So Riley pushed everyone's chips all in, going so far as to leave the work of filling out the bottom 40 percent of the roster to tonight's draft, at which the Heat will be mostly spectators, and the free-agent market, where they don't have the cap room to splash around to much effect without parting with Norman Powell (an unrestricted free agent) and maybe even Andrew Wiggins (who has a player option). Here, the wishful thinking part comes into play, which is to say that there are rumors about acquiring Klay Thompson. In terms of building for the future, they've become East Coast Golden State, the contemporary version.

But that's tomorrow's enamel-eroding stress. Right now, the stories in order are "The Heat got GIANNIS?" and "The HEAT got Giannis?" Riley broke with the regularly scheduled programming of his own brain and took a chance that most octogenarians tend to avoid constitutionally. The banners around Kaseya Center will no doubt carry the slogan "Heat '27: Screw Tomorrow," with Riley wearing a malevolent half-smile/half-grimace on each one. This is a free spin for a team that has traditionally worried about taking free spins, and it should be noted that team owner Micky Arison is 76. The Heat's decision makers are still old, but they are suddenly the antithesis of conservative. Whether this is about one last splash or an actual change of heart doesn't really matter. Either way, it ends up with a future Hall of Famer heading up a roster that is currently notably heavy on TBDs, and likely to be filled out by players whose careers are dotted with DNP-CDs.

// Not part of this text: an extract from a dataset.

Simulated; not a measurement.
{"material": "amorphous C₄₀Si₂₅N₁₉H₁₆ at 2.214 g/cm³", "family": "covalent amorphous films", "design": {"base": "C", "second": "Si", "second_percent": 25, "third": "N", "third_percent": 19, "fourth": "H", "fourth_percent": 16, "packing": 79}, "nominal_atomic_percent": {"C": 40.0, "H": 16.0, "N": 19.0, "Si": 25.0}, "method": "One cell of this glass, which learned potentials quenched from the melt and DFT then relaxed. One cell's values scatter about the glass's. Springs hindered gas molecules from forming while it was hot, and where there is Si they also hinder any O from bonding to C or H. The density is an input. So fast a quench leaves far more dangling bonds than a real film has, and the composition may really crystallise or unmix. VASP then calculated the cells in r²SCAN+rVV10 at one k-point, without spin. A cell counts as relaxed if no force is over 0.15 eV/Å. A learned potential proposes how the ions follow a strain or a field, and directions in which it slides are pinned. That can leave one cell's modulus a fifth too high. The moduli are Voigt's averages, an upper bound. Neighbours are counted within 0.4 Å of the sum of their covalent radii but not across four-membered rings, and their means are over the atoms other than hydrogen. The mean bond length averages each kind of bond's median, and leaves out bonds to hydrogen. The formation energy is from the elements' crystals and molecules, whose runs had their own cutoff and k-meshes, with no correction. The electrons' responses are plain r²SCAN's. The spectrum is of independent electrons on a finer mesh, with the empty bands raised by HSE06's shift. The index is at 633 nm, from ε∞ in a finite field, with that spectrum's dispersion. A defect's absorption can pull a cell's index below √ε∞.", "check_against_measurements": {"summary": "Against measurements on deposited films, at their measured densities, this method's mean error, and its root-mean-square error in a change, were: Young's modulus 15% high and 31% (9 cases, and 4 with no value); index 31% high and 76% (10 cases, and 7 with no value); dielectric constant κ 4% low and 23% (13 cases, and 1 with no value). Over amorphous materials of all sorts, they were 1% high and 2% for 50 bond lengths, and 1% high and 13% for 53 coordination numbers. The index did no better than predicting no change. No formation energy or thermal conductivity was compared.", "properties": {"Young's modulus": {"bar": "missed, with an error in a change of 31%, against a bar of 22% and 143% for predicting no change", "least_change_taken_as_resolved": "37%"}, "dielectric constant κ": {"bar": "missed, with an error in a change of 23%, against a bar of 15% and 40% for predicting no change", "least_change_taken_as_resolved": "27%"}, "mean bond length": {"bar": "missed, with an error in a change of 2.7% among films, against a bar of 2% and 22% for predicting no change", "least_change_taken_as_resolved": "4%"}, "mean coordination number": {"bar": "missed, with an error in a change of 13% (15% among films), against a bar of 10% and 69% for predicting no change", "least_change_taken_as_resolved": "17%"}}, "failed": {"refractive index": "an error in a change of 76%, against a bar of 3.5% and 18% for predicting no change"}}, "atoms_in_the_cell": {"C": 46, "H": 18, "N": 22, "Si": 29}, "density_g_per_cm3": 2.214, "youngs_modulus_gpa": 147.838, "mean_coordination": 3.423, "mean_bond_length_angstrom": 1.715, "formation_energy_ev_per_atom": -0.037, "pressure_gpa": -2.181, "bulk_modulus_gpa": 91.385, "shear_modulus_gpa": 60.078, "failures": [], "structure_from_the_learned_potential": {"cubic_cell_side_angstrom": 10.829, "positions_angstrom": {"C": [[6.408, 9.023, 7.369], [1.391, 4.543, 9.165], [3.534, 7.929, 4.571], [9.525, 3.882, 8.098], [2.707, 5.733, 0.756], [8.245, 7.034, 0.622], [9.209, 0.389, 8.041], [6.241, 3.898, 6.573], [4.84, 10.501, 0.619], [0.021, 3.892, 1.721], [1.281, 7.045, 5.595], [8.383, 9.502, 6.049], [9.691, 9.959, 6.037], [10.189, 4.567, 0.425], [6.764, 2.495, 6.329], [2.362, 1.583, 5.313], [5.825, 6.667, 6.926], [4.992, 4.449, 6.299], [8.264, 2.363, 10.525], [8.492, 3.911, 7.168], [3.146, 2.038, 10.757], [10.77, 6.55, 7.729], [9.919, 9.62, 10.696], [0.548, 9.22, 0.114], [2.523, 0.893, 4.31], [2.239, 1.281, 1.087], [7.12, 2.677, 3.92], [10.438, 6.973, 9.18], [8.327, 3.227, 4.554], [2.444, 7.55, 5.105], [8.3, 2.849, 6.07], [3.729, 6.494, 1.333], [10.126, 10.714, 7.117], [7.455, 9.967, 6.989], [4.439, 7.327, 1.952], [6.245, 2.032, 4.986], [7.26, 4.711, 7.106], [1.821, 6.79, 0.028], [7.817, 0.194, 7.867], [5.807, 8.119, 6.576], [6.977, 1.11, 4.096], [7.07, 6.088, 7.276], [8.347, 0.978, 0.055], [0.198, 1.964, 10.093], [4.794, 5.809, 6.542], [0.926, 7.374, 7.099]], "H": [[4.417, 10.721, 7.415], [3.823, 6.22, 6.315], [2.316, 5.035, 8.849], [5.257, 9.533, 0.904], [8.127, 8.663, 5.421], [10.384, 9.588, 5.296], [8.988, 2.027, 6.266], [5.177, 2.045, 4.858], [7.921, 6.715, 7.516], [3.075, 4.9, 0.151], [7.901, 0.68, 4.471], [0.363, 0.025, 7.267], [6.395, 8.843, 8.44], [7.978, 8.382, 9.139], [3.832, 10.345, 0.243], [7.049, 5.564, 9.616], [5.45, 0.046, 10.624], [7.426, 0.42, 10.653]], "N": [[7.7, 10.002, 2.302], [6.593, 7.586, 3.898], [2.27, 4.794, 3.721], [4.867, 0.66, 1.756], [9.411, 8.08, 3.461], [1.628, 8.283, 7.808], [10.371, 5.321, 4.289], [2.823, 2.486, 8.092], [1.236, 4.109, 6.332], [5.41, 4.97, 3.221], [3.957, 3.76, 5.574], [7.362, 4.819, 10.22], [2.28, 9.264, 2.092], [5.709, 2.482, 9.184], [3.898, 2.78, 2.748], [8.081, 4.643, 2.245], [4.866, 0.564, 8.016], [7.302, 7.33, 1.583], [10.669, 0.521, 1.867], [0.811, 6.788, 2.496], [5.943, 3.255, 1.047], [5.049, 9.718, 3.637]], "Si": [[1.802, 2.783, 9.512], [6.03, 6.548, 2.663], [8.482, 5.234, 0.651], [9.674, 3.275, 9.86], [1.13, 5.179, 5.007], [6.382, 1.403, 7.908], [5.368, 8.378, 4.802], [0.265, 4.712, 7.673], [3.229, 1.203, 2.689], [1.309, 10.486, 1.245], [9.109, 10.637, 1.321], [4.513, 2.434, 1.164], [10.557, 7.0, 3.819], [6.21, 10.797, 2.895], [1.436, 5.156, 2.228], [7.887, 8.346, 2.918], [4.111, 1.756, 9.008], [9.813, 0.506, 9.764], [6.588, 3.831, 2.571], [9.41, 4.178, 3.35], [0.474, 2.047, 1.161], [3.695, 8.801, 2.942], [9.068, 8.033, 10.054], [1.156, 8.06, 9.475], [0.422, 5.686, 10.242], [6.729, 3.241, 10.333], [3.898, 4.152, 3.828], [1.275, 7.957, 1.328], [2.602, 3.023, 6.451]]}}, "structure_relaxed_by_dft": {"cubic_cell_side_angstrom": 10.829, "positions_angstrom": {"C": [[6.384, 9.031, 7.396], [1.41, 4.556, 9.16], [3.549, 7.941, 4.559], [9.524, 3.889, 8.112], [2.749, 5.69, 0.756], [8.265, 7.022, 0.631], [9.245, 0.362, 8.001], [6.21, 3.885, 6.619], [4.841, 10.515, 0.644], [0.05, 3.876, 1.73], [1.531, 6.906, 5.837], [8.381, 9.41, 6.08], [9.696, 9.85, 6.032], [10.226, 4.597, 0.453], [6.78, 2.519, 6.341], [2.367, 1.537, 5.306], [5.808, 6.665, 6.936], [4.978, 4.442, 6.295], [8.266, 2.42, 10.603], [8.474, 3.947, 7.221], [3.138, 2.026, 10.743], [10.809, 6.536, 7.738], [9.91, 9.614, 10.678], [0.546, 9.216, 0.105], [2.526, 0.864, 4.289], [2.233, 1.278, 1.064], [7.098, 2.674, 3.919], [10.449, 6.984, 9.192], [8.299, 3.295, 4.562], [2.534, 7.506, 5.224], [8.33, 2.929, 6.046], [3.711, 6.521, 1.343], [10.149, 10.63, 7.091], [7.45, 9.949, 6.992], [4.39, 7.394, 1.959], [6.249, 2.039, 5.013], [7.2, 4.687, 7.217], [1.879, 6.799, 0.041], [7.847, 0.193, 7.834], [5.801, 8.116, 6.594], [6.986, 1.131, 4.1], [7.033, 6.074, 7.337], [8.373, 0.986, 0.01], [0.193, 1.991, 10.076], [4.783, 5.804, 6.529], [1.028, 7.324, 7.191]], "H": [[4.451, 10.732, 7.381], [3.814, 6.211, 6.293], [2.324, 5.058, 8.806], [5.215, 9.537, 0.963], [8.109, 8.525, 5.516], [10.378, 9.45, 5.29], [9.026, 2.112, 6.252], [5.173, 2.02, 4.922], [7.89, 6.693, 7.591], [3.13, 4.898, 0.104], [7.925, 0.708, 4.456], [0.392, 10.73, 7.25], [6.354, 8.857, 8.47], [7.967, 8.361, 9.125], [3.842, 10.383, 0.232], [7.006, 5.62, 9.678], [5.507, 0.03, 10.678], [7.488, 0.405, 10.518]], "N": [[7.647, 10.032, 2.262], [6.585, 7.605, 3.862], [2.279, 4.841, 3.712], [4.85, 0.692, 1.769], [9.353, 8.134, 3.339], [1.66, 8.322, 7.878], [10.357, 5.365, 4.281], [2.827, 2.486, 8.077], [1.221, 4.069, 6.281], [5.392, 5.0, 3.193], [3.942, 3.753, 5.557], [7.376, 4.85, 10.213], [2.238, 9.268, 2.105], [5.726, 2.466, 9.213], [3.877, 2.813, 2.745], [8.108, 4.617, 2.236], [4.883, 0.583, 7.99], [7.238, 7.326, 1.519], [10.659, 0.528, 1.843], [0.799, 6.762, 2.448], [5.904, 3.327, 1.04], [5.042, 9.74, 3.655]], "Si": [[1.795, 2.796, 9.497], [5.977, 6.576, 2.634], [8.513, 5.233, 0.664], [9.662, 3.324, 9.902], [1.151, 5.232, 5.016], [6.419, 1.41, 7.929], [5.376, 8.378, 4.805], [0.28, 4.661, 7.653], [3.197, 1.243, 2.676], [1.286, 10.489, 1.231], [9.085, 10.662, 1.297], [4.502, 2.472, 1.154], [10.308, 6.864, 3.466], [6.192, 10.828, 2.915], [1.459, 5.116, 2.199], [7.8, 8.378, 2.828], [4.12, 1.756, 8.993], [9.817, 0.521, 9.744], [6.587, 3.843, 2.58], [9.403, 4.118, 3.372], [0.462, 2.06, 1.15], [3.654, 8.838, 2.982], [9.07, 8.023, 10.044], [1.18, 8.067, 9.497], [0.445, 5.702, 10.242], [6.741, 3.272, 10.357], [3.893, 4.18, 3.818], [1.284, 7.963, 1.319], [2.589, 3.003, 6.428]]}}, "run_times": ["melt and quenches on learned NEPs in LAMMPS, and an anneal on PET-MAD-S 1.6, 6 runs (113 to 115 atoms): 5,341 to 6,718 s each on 4 vCPUs (AMD EPYC).", "r²SCAN+rVV10 relaxation in VASP, 6 runs (113 to 115 atoms): 482 to 1,259 s each on 16 vCPUs (AMD EPYC, Intel Xeon).", "r²SCAN response to a field in VASP, with no result, 3 runs: 81 to 86 s each on 16 vCPUs (AMD EPYC).", "r²SCAN+rVV10 elastic constants in VASP, 6 runs (113 to 115 atoms): 1,056 to 1,531 s each on 16 vCPUs (AMD EPYC, Intel Xeon).", "HSE06 levels in VASP, 4 runs (113 to 115 atoms): 101 to 910 s each on 16 vCPUs (AMD EPYC).", "r²SCAN optical spectrum in VASP, 4 runs (113 to 115 atoms): 612 to 961 s each on 16 vCPUs (AMD EPYC).", "r²SCAN response to a field in VASP (113 atoms): 2,004 s on 16 vCPUs (AMD EPYC).", "r²SCAN+rVV10 force constants in VASP (113 atoms): 845 s on 16 vCPUs (AMD EPYC)."]}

And that's its own narrative, with the additional notation that Riley's only NBA Executive of the Year award is 15 years old and had to be shared with former Chicago Bulls general manager Gar Forman, if that's your idea of achievement. This move alone deserves a trophy simply for Riley finally acknowledging that looking both ways before crossing the street is for candypants weenies, after years of thinking that not looking both ways led only to flattened pedestrians.